I don’t know if this is always the case, but I have seen this to be so in limited situations. So you now have even less of an excuse to rent right from the airport, as you only need to find your way by yourself once. And in my experience, people are usually rushing to get to the airport, not from the airport, so this works in your favor.
Search for coupons
Sites like Retail Me Not have coupon codes that you can copy and use when booking a car. Airline sites have discounts too. US Airways has a page that’s “exclusively” for Dividend Miles Gold Preferred customers, but as you can see, it’s not password protected, and I have never been asked to verify anything when I’ve used these codes (I had Dividend Miles Gold Preferred status in 2013.)
That said, beware that sometimes there are terms and conditions to these codes that make the deal not worth it, so do your homework, and don’t use a code if you don’t feel comfortable with it.
Search on Costco
Costco, the members-only warehouse club, has a travel portal. I always thought that they only did things like cruises and resort stays, which are products I’m not interested in. But Costco Travel also does rental cars. And for whatever reason, their search engine comes up with cheaper rates than any of the other search engines that I’ve found. My $400 rental came up as $300 there.
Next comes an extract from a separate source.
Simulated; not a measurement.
{"formula": "W5CrIr6", "space_group": "Immm", "property": "electric field gradients and quadrupole couplings", "method": {"name": "r²SCAN", "program": "dft", "known_error": "In our tests on 74 crystals, none a known magnet or with a U, 83 quadrupole couplings lay typically 10% from the measured ones, but small ones can be far off, and in four salts with nearly degenerate d orbitals Fe's Mössbauer splittings were mostly 1.6 to 3 times too large."}, "notes": ["Spin–orbit coupling is left out, which can move the gradients at and beside W and Ir. In our tests it moved some heavy elements' by next to nothing, and Bi's in Bi₂Se₃ by over half.", "The gradients are those of the magnetic state, whose order, uneven filling of the orbitals or slight distortion can give a site a gradient or an asymmetry that the structure's symmetry forbids. An NQR line leaves out the hyperfine field of that order, which would split it.", "The remaining notes are on the crystal's structure and ground state.", "r²SCAN puts the magnetic metals Cr, Fe and Co too low in energy beside many of their compounds, so one that has been made can seem unstable, most of all where that element is among its competing phases.", "r²SCAN can give a metal moments that are too large, or that the real one lacks, and can choose the wrong order."], "caution": "Some of these results are doubtful; see the notes after them.", "structure": {"cell": {"a": 3.898, "b": 7.741, "c": 11.661}, "sites": [["W", "2a", 0, 0, 0], ["W", "4i", 0, 0, 0.3336], ["W", "4j", 0.5, 0, 0.1674], ["Cr", "2d", 0.5, 0, 0.5], ["Ir", "4h", 0, 0.2474, 0.5], ["Ir", "8l", 0, 0.2512, 0.1661]], "relaxed_in": "r²SCAN", "starting_structure": "a calculated one from the Alexandria database"}, "values": {"sites": null}, "ground_state": {"method": "r²SCAN", "program": "dft", "energy_above_hull_meV_per_atom": 32, "magnetic_order": "antiferromagnetic"}, "notes_on_the_results": {"notes": ["The gradients are for atoms at rest. Vzz is the tensor's principal value of largest size, in 10²¹ V/m², and η its asymmetry. C_Q is the size of eQVzz/h, for ¹⁹¹Ir, which has spin 3/2 and Q = +816 mb (Stone, IAEA, INDC(NDS)-0833, 2021). A site's number counts its element's sites in the structure's order. None is given as a value, since a gradient at Ir didn't settle.", "The gradient at Ir1 didn't settle, since its Vzz of about +1.15 changes by 0.29 on a coarser mesh of k-points.", "At Ir2, Vzz = −3.28 to −3.08 and η = 0.68 to 0.77, so ¹⁹¹Ir has C_Q = 60.8 to 64.7 MHz and its NQR line at 33.3 to 34.8 MHz. A coarser mesh of k-points changes it by 10%.", "By Löwdin's projections, Ir2's d orbitals hold 7.88 electrons, and dxy + dx²−y² − (dxz + dyz)/2 − dz² is +0.02, with z along the axis of Vzz. These counts move charge from anions to cations, so they compare only between sites with like neighbours, and to about 0.03 electron. A positive imbalance makes Vzz more positive, but uneven p orbitals, which aren't counted, often outweigh it.", "Vzz at other sites: W1 +3.74, W2 +2.60, W3 +5.95, Cr +0.35.", "At another element's site that isn't called unsure, a coarser mesh of k-points may change the gradient by up to a quarter, or by 0.04 × 10²¹ V/m² where it is small."]}, "run_times": {"this_property": ["r²SCAN single point with electric field gradients, 2 runs (24 atoms, spin-polarised, 800 eV cutoff): 10 min (320 k-points) and 41 min (540 k-points) on 32 vCPUs.", "r²SCAN single point (24 atoms, 320 k-points, spin-polarised): 1.7 min on 16 vCPUs (AMD EPYC).", "Together these used 28 vCPU-hours."]}}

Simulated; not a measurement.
{"formula": "Sr2Pd3InGa4", "space_group": "P-4m2", "property": "electric field gradients and quadrupole couplings", "method": {"name": "r²SCAN", "program": "our DFT code", "known_error": "In our tests on 74 crystals, 83 quadrupole couplings of various elements lay typically 10% from the measured ones, and within 25% four times in five, though small ones can be far off."}, "notes": ["The gradients are for atoms at rest. Vzz is the tensor's principal value of largest size. A coupling is the size of eQVzz/h, for the isotope's tabulated quadrupole moment Q (Stone, IAEA, INDC(NDS)-0833, 2021). A site's number counts its element's sites in the structure's order.", "Spin–orbit coupling is left out, which can move the gradients at and beside In. In our tests it moved some heavy elements' by next to nothing, and Bi's in Bi₂Se₃ by over half."], "caution": "Some of these results are doubtful; see the notes after them.", "structure": {"cell": {"a": 4.389, "c": 10.825}, "sites": [["Sr", "2g", 0, 0.5, 0.2562], ["Pd", "1a", 0, 0, 0], ["Pd", "2g", 0, 0.5, 0.6205], ["In", "1b", 0.5, 0.5, 0], ["Ga", "1c", 0.5, 0.5, 0.5], ["Ga", "1d", 0, 0, 0.5], ["Ga", "2g", 0, 0.5, 0.8551]], "relaxed_in": "r²SCAN", "starting_structure": "a calculated one from the Alexandria database"}, "values": {"sites": {"Sr": {"Vzz_1e21_V_per_m2": 2.3, "asymmetry": 0.5, "isotope": "87Sr", "quadrupole_coupling_size_MHz": 17.0, "highest_NQR_line_MHz": 2.77}, "Pd1": {"Vzz_1e21_V_per_m2": 1.76, "asymmetry": 0.0, "isotope": "105Pd", "quadrupole_coupling_size_MHz": 28.0, "highest_NQR_line_MHz": 8.41}, "Pd2": {"Vzz_1e21_V_per_m2": -3.16, "asymmetry": 0.06, "isotope": "105Pd", "quadrupole_coupling_size_MHz": 50.4, "highest_NQR_line_MHz": 15.1}, "In": {"Vzz_1e21_V_per_m2": -5.19, "asymmetry": 0.0, "isotope": "115In", "quadrupole_coupling_size_MHz": 96.9, "highest_NQR_line_MHz": 16.2}, "Ga1": {"Vzz_1e21_V_per_m2": -1.1, "asymmetry": 0.0, "Vzz_axis": "along c", "isotope": "69Ga", "quadrupole_coupling_size_MHz": 4.54, "highest_NQR_line_MHz": 2.27}, "Ga2": {"Vzz_1e21_V_per_m2": -1.62, "asymmetry": 0.0, "Vzz_axis": "along c", "isotope": "69Ga", "quadrupole_coupling_size_MHz": 6.71, "highest_NQR_line_MHz": 3.35}, "Ga3": {"Vzz_1e21_V_per_m2": -2.02, "asymmetry": 0.85, "Vzz_axis": "along c (towards a neighbouring Pd)", "isotope": "69Ga", "quadrupole_coupling_size_MHz": 8.37, "highest_NQR_line_MHz": 4.66}}}, "ground_state": {"method": "r²SCAN", "program": "our DFT code", "energy_above_hull_meV_per_atom": 49, "magnetic_order": "none"}, "notes_on_the_results": {"notes": ["By Löwdin's projections, Ga1's p orbital along the axis of Vzz holds 0.75 electrons, and the two across it 0.67 each on average; Ga2's p orbital along the axis of Vzz holds 0.74 electrons, and the two across it 0.67 each on average; Ga3's p orbital along the axis of Vzz holds 0.74 electrons, and the two across it 0.74 each on average. These counts move charge from anions to cations, so they compare only between sites with like neighbours, and to about 0.03 electron. In our tests an imbalance of under 0.2 electron followed the gradient poorly.", "The gradient at Pd1 and Pd2 is what is left of large parts that cancel. In our repeats of gradients over 0.3 × 10²¹ V/m² that passed our other checks, our DFT code's and VASP's sizes differed by over a quarter at 3 of 36 sites of Pd and 12 of 55 of Pt.", "At Sr, Pd1, Pd2 and In, a coarser mesh of k-points may change the gradient by up to a quarter, or by 0.04 × 10²¹ V/m² where it is small.", "Where the asymmetry is near 1, Vzz's sign and axis say little."]}, "run_times": {"this_property": ["Our DFT code, r²SCAN single point with electric field gradients, 2 runs (10 atoms): 21 s (968 k-points) and 30 s (1,960 k-points) on 16 vCPUs (AMD EPYC).", "Our DFT code, r²SCAN single point (10 atoms, 432 k-points): 47 s on 4 vCPUs (AMD EPYC).", "Together these used 17 vCPU-minutes."]}}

You need to be a Costco member to take advantage of this, but if you save enough money, you might still come out ahead if you buy the membership, which at the time of writing is $55 per year.
And luckily, you don’t need to rent in packages of 12!
Take someone else’s car
RelayRides allows anyone to rent out their own car or rent someone else’s. I have not tried this, so I can’t say whether it’s a good deal or advisable. But it seems like a cool idea, a kind of “AirBnb for cars.”
Even if you use just one of these tips, you’ll be better served to get a car that works for you without getting stuck with unnecessary fees. Happy renting!
But enough about me. How do you find deals on a rental car?